## What needs to be done
With the line containing "PBEsol run on" as the first and the final line of the entries as the last, repeat exactly the lines in that span, including both.

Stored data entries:
■ ■ ■
HSE06+D3 run on cubic SrTiO3 [Pm-3m] finished: elastic modulus C33 = 388 GPa, elastic modulus C44 = 131 GPa, elastic modulus C66 = 131 GPa [lab value: C44 123.6 GPa (single crystal, 293 K, ultrasonic)]
r2SCAN+U run on gadolinium orthoferrite (GdFeO3) finished: elastic modulus C33 = 301 GPa, elastic modulus C44 = 91.2 GPa, elastic modulus C66 = 115 GPa
r2SCANh run on Mg10Si3O14(OH)4 [Pnn2, #34] finished: elastic modulus C33 = 298 GPa, elastic modulus C44 = 94.9 GPa, elastic modulus C66 = 94.8 GPa
LAK run on B1 RbBr finished: elastic modulus C33 = 43.5 GPa, elastic modulus C44 = 4.0 GPa, elastic modulus C66 = 4.0 GPa [lab value: C44 3.83 GPa (rocksalt)]
PBEsol run on MgCu2-type CaAl2 finished: elastic modulus C33 = 118 GPa, elastic modulus C44 = 43.2 GPa, elastic modulus C66 = 43.2 GPa
optB86b-vdW run on chalcopyrite CuInTe2 finished: elastic modulus C33 = 61.3 GPa, elastic modulus C44 = 25.8 GPa, elastic modulus C66 = 26.5 GPa
HSEsol run on hexagonal ReB2 finished: elastic modulus C33 = 1145 GPa, elastic modulus C44 = 302 GPa, elastic modulus C66 = 267 GPa [lab value: C33 1023 GPa (hexagonal ReB2 type, 295 K, resonant ultrasound spectroscopy), C44 269 GPa (hexagonal ReB2 type, 295 K, resonant ultrasound spectroscopy), C66 241 GPa (hexagonal ReB2 type, 295 K, resonant ultrasound spectroscopy)]
HSE06 run on diamond-cubic Ge [Fd-3m, #227] finished: elastic modulus C33 = 128 GPa, elastic modulus C44 = 68.8 GPa, elastic modulus C66 = 68.8 GPa [lab value: C44 67.1 GPa (diamond structure)]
■ ■ ■
## Response to the task
PBEsol run on MgCu2-type CaAl2 finished: elastic modulus C33 = 118 GPa, elastic modulus C44 = 43.2 GPa, elastic modulus C66 = 43.2 GPa
optB86b-vdW run on chalcopyrite CuInTe2 finished: elastic modulus C33 = 61.3 GPa, elastic modulus C44 = 25.8 GPa, elastic modulus C66 = 26.5 GPa
HSEsol run on hexagonal ReB2 finished: elastic modulus C33 = 1145 GPa, elastic modulus C44 = 302 GPa, elastic modulus C66 = 267 GPa [lab value: C33 1023 GPa (hexagonal ReB2 type, 295 K, resonant ultrasound spectroscopy), C44 269 GPa (hexagonal ReB2 type, 295 K, resonant ultrasound spectroscopy), C66 241 GPa (hexagonal ReB2 type, 295 K, resonant ultrasound spectroscopy)]
HSE06 run on diamond-cubic Ge [Fd-3m, #227] finished: elastic modulus C33 = 128 GPa, elastic modulus C44 = 68.8 GPa, elastic modulus C66 = 68.8 GPa [lab value: C44 67.1 GPa (diamond structure)]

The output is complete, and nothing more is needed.